Black Beans with Lime Rice and Fried Plantains

For us, cold weather is bean weather, and we like the rich, warm feeling that this filling food provides on a chilly day.  Our last post covered a Southern classic, red beans and rice, but sometimes we like to branch out and cook beans a different way – which is to say we sometimes like to forgo all the sausage, ham, and other pork products that are generally found in Southern bean dishes.  This bean dish is completely vegetarian, but it’s still just as full of good, savory flavor as any bean dish you’ll come across.  We adapted this dish from several different Cuban-style black bean dishes we read, and it’s probably the bean dish I make most often.  The recipe here calls for dried beans, but this is almost as good using canned – and a lot quicker.  We’re serving it with lime rice and some crispy fried green plantains, but it also make a nice topping for nachos or filling for burritos.  Get creative!

Black Beans

  • 1 pound dry black beans (or two cans canned)
  • 1 1/2 cups chopped onion
  • 1 red bell pepper, chopped
  • 2 Anaheim chile peppers, chopped
  • 3 large cloves garlic, minced
  • 1 can tomato paste
  • 1 tablespoon white vinegar
  • 2 tablespoons dark brown sugar
  • 1 teaspoon red pepper
  • 1/2 teaspoon cumin

Soak the beans overnight.  If you’ve got really hard water, or like really soft beans, you can add a teaspoon of baking soda to the water – baking soda will raise the pH of the water which softens the beans.  When ready to cook, rinse your beans and add fresh water back to them, covering the top level of beans by about two inches.  Bring your beans to a boil, then simmer until they get good and tender.  It’s important that the beans be good and tender before you add any of the other ingredients; tomato paste and vinegar are both acidic (which lowers pH), and adding acidic ingredients too soon will result in beans that don’t ever get as soft as you might like them to be.  Once your beans have gotten tender, mash about a quarter of them up and stir well.  Saute the peppers, onion, and garlic until soft, then add them to the pot along with the tomato paste, vinegar, brown sugar, red pepper, and cumin.  Salt to taste.  Simmer until the beans are very tender and falling apart.  Taste often so you can adjust the salt and spice if needed!

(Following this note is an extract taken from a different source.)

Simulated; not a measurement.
{"formula": "V5ZnAl4", "space_group": "P4/mmm", "property": "orbital make-up of the electronic states", "method": {"name": "r²SCAN, with Löwdin's projections of the states", "program": "our DFT code", "known_error": "In our tests on 61 crystals, our DFT code and VASP agreed within 0.05 eV on a centre and 1 point on a share nine times in ten, but another choice of orbitals often changes a share by 10 to 60% of itself, and typically moves a centre by 0.1 eV, or by 0.3 for an early metal's d and 0.7 for a metal's p."}, "notes": ["Our DFT code projects the states on free atoms' orbitals, made orthogonal by Löwdin's method, and our own script averages over energy, so counts and shares are approximate.", "A shell's centre is the mean energy of the middle 80% of its filled states, over all its element's atoms, and its marks are the means around their 10% and 90% points. Its count includes its share of the bonds, so a formally empty shell has one too.", "In our tests against measurement (in arXiv:1505.05245 and arXiv:2007.11150), r²SCAN put the d states of Zn and Cd 1.6 to 3.2 eV too high.", "Energies are from the Fermi level, and states are counted down to −17 eV. A shell may have gaps between its marks, so its centre is a mean and needn't be a level. Weight in a distant band can pull a mark far out, and the centre too.", "Densities of states are of both spins, and are converged to about 5%, except beside narrow peaks and in dips. Those at the Fermi level are averaged over about 0.1 eV, so beside a steep edge they take in its tail.", "The rest of the states lies in shells that aren't named, such as most elements' outer s, or in no orbital, as between the atoms. Most metals' empty p shells aren't projected on, so their neighbours' counts and shares take in part of that weight.", "The remaining notes are on the crystal's structure and ground state.", "r²SCAN can give a metal moments that are too large, or that the real one lacks, and can choose the wrong order.", "r²SCAN's large moments on V made several metals' volumes over 5% too large in our tests."], "structure": {"cell": {"a": 2.665, "c": 20.217}, "sites": [["V", "1a", 0, 0, 0], ["V", "2g", 0, 0, 0.2031], ["V", "2g", 0, 0, 0.4002], ["Zn", "1d", 0.5, 0.5, 0.5], ["Al", "2h", 0.5, 0.5, 0.1012], ["Al", "2h", 0.5, 0.5, 0.3013]], "relaxed_in": "r²SCAN", "starting_structure": "a calculated one from the Alexandria database"}, "values": {"filled_shells": {"V 3d": {"electrons_per_atom": 4.0, "centre_eV": -1.79, "lower_mark_eV": -3.8, "upper_mark_eV": -0.6}, "Zn 3d": {"electrons_per_atom": 9.9, "centre_eV": -7.47, "lower_mark_eV": -7.9, "upper_mark_eV": -7.1}, "Al 3p": {"electrons_per_atom": 2.4, "centre_eV": -3.68, "lower_mark_eV": -7.4, "upper_mark_eV": -1.3}}, "states_at_the_fermi_level_per_eV_per_atom": 0.66, "mean_states_per_eV_per_atom_in_ranges_from_the_fermi_level": {"−1.5 to 0 eV": 0.69, "−0.3 to 0 eV": 0.5, "0 to 0.3 eV": 0.46, "0 to 1.5 eV": 0.85}, "shares_at_the_fermi_level_percent": {"V 3d": 71, "Al 3p": 15, "the rest": 14}, "states_at_the_fermi_level_per_eV_per_atom_of_its_element": {"V 3d": 0.94, "Zn 3d": 0.01, "Al 3p": 0.25}}, "ground_state": {"method": "r²SCAN", "program": "our DFT code", "energy_above_hull_meV_per_atom": 9, "magnetic_order": "antiferromagnetic"}, "notes_on_the_results": {"notes": ["Within 1.5 eV of the Fermi level the density of states, per eV and atom and averaged over about 0.1 eV, is highest (1.17) at the lower end of that range. Within 1.5 eV of the Fermi level it is lowest (0.37) at +0.20 eV."]}, "run_times": {"this_property": ["Our DFT code, r²SCAN single point with density of states (20 atoms, 10×10×10 k-mesh, 18×18×18 k-mesh for the density of states, spin-polarised): 4.1 min on 16 vCPUs (AMD EPYC)."]}}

For the lime rice, boil your brown or white rice as you normally would, but add the juice of of half a lime and 1/4 teaspoon ground coriander per cup of dry rice used.  This is a great compliment to these spicy beans!  We also enjoy some crispy, starchy fried plantains with this dish, which are very easy to make (see below).

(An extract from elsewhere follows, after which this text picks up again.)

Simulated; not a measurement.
{"formula": "SrPdPtBi2", "space_group": "P2_1/m", "property": "surface energy and work function", "of": {"face": "(1 0 0)", "termination": "Bi, with SrPdBi at 0.33 Å beneath it as cut"}, "method": {"name": "r²SCAN+rVV10 on a slab", "program": "dft", "known_error": "In our r²SCAN tests, work functions were 0.2 eV too low on average and up to 0.7 (37 faces of 16 crystals), and five elements' mean surface energies within 21% of measurement; compounds' are untested."}, "notes": ["The surface stress is rough: in our test on one face of a metal, it went from 0.8 to 1.9 N/m with the mesh and the thickness.", "The cut breaks 12.0 Sr–Bi (3.59 to 3.71 Å), 8.0 Sr–Pd (3.68 Å), 4.0 Pd–Bi (2.84 Å) and 4.0 Pt–Bi (2.79 Å) bonds per nm², for the two new faces together.", "The slab is bare and stoichiometric. A learned potential (PET-OMat) chose its cut and starting positions, from which r²SCAN+rVV10 relaxed it. A reconstruction may have been missed, and no other thickness was tried.", "The values leave out spin–orbit coupling."], "caution": "The crystal's structure or ground state is in some doubt; see the notes after the results.", "values": {"surface_energy_J_per_m2": 0.7, "work_function_eV": 3.87, "tensile_surface_stress_averaged_over_directions_N_per_m": 1.3, "outer_atoms_move_out_from_slab_middle_A": {"Bi": 0.03}}, "structure": {"cell": {"a": 5.03, "b": 4.746, "c": 10.549, "beta": 93.39}, "sites": [["Sr", "2e", 0.2345, 0.25, 0.2398], ["Pd", "2e", 0.2623, 0.25, 0.6284], ["Pt", "2e", 0.8287, 0.25, 0.9982], ["Bi", "2e", 0.3138, 0.25, 0.885], ["Bi", "2e", 0.751, 0.25, 0.5059]], "relaxed_in": "r²SCAN+rVV10", "starting_structure": "a calculated one, made by putting other elements into a structure from the Materials Project or the Crystallography Open Database and relaxing it with the learned potential PET-OMat", "slab": {"atoms": 30, "thickness_A": 15.1, "surface_cell": {"a": 4.75, "b": 10.55, "gamma": 90.0}}}, "ground_state": {"method": "r²SCAN+rVV10", "program": "dft", "energy_above_hull_meV_per_atom": 22, "magnetic_order": "none"}, "notes_on_the_results": {"notes": ["The remaining notes are on the crystal's structure and ground state.", "Another structure of this formula, one from OQMD in space group P2_1/m too but with its atoms arranged differently, lies 14 meV per atom below the crystal."]}, "run_times": {"this_property": ["The learned potential PET-OMat, first guess at the structure, which DFT may not use (10 atoms): 9 s on 4 vCPUs (Intel Xeon).", "The learned potential PET-OMat, screening and relaxations of candidate slabs, 3 runs (at most 112 atoms): from 49 s (1 face) to 5.8 min (15 faces) on 16 vCPUs (AMD EPYC), summing to 7.5 min.", "r²SCAN+rVV10 relaxation in a fixed cell, 4 runs (cell with vacuum): from 60 s (20 atoms, 64 k-points, 6 steps) to 2.0 min (40 atoms, 32 k-points, 6 steps) on 16 vCPUs (AMD EPYC), summing to 5.5 min.", "r²SCAN+rVV10 single point, 8 runs: from 24 s (10 atoms, 924 k-points) to 2.0 min (40 atoms, 66 k-points, cell with vacuum) on 16 vCPUs, summing to 7.1 min.", "Together these used 5.3 vCPU-hours.", "These runs were for 4 cuts of its faces together."]}}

Fried Green Plantains (Tostones)

  • 1-2 green plantains, cut into circular sections
  • oil for frying

The method here is to blanch the plantains in hot oil for 1-2 minutes per side (they’ll start to show a little color), then remove them to some paper towels for a thorough drain.  After they’ve drained, take the bottom of a glass and smash the plantains into thin disks, then put them back in the hot oil for another 2-4 minutes, or until they’re crisp and golden brown.  Sprinkle the crisps lightly with sea salt.  These are also great for dipping, and taste like a cross between a mild flavored banana chip and a potato chip (but better than both).

Beans are probably the best way that there is to eat healthy and cheaply – they’re really a perfect food as far as getting good nutrition and a bang for your buck.  We hope you’ll make them a part of your weekly meal plans – they’re certainly a delicious addition.  Enjoy!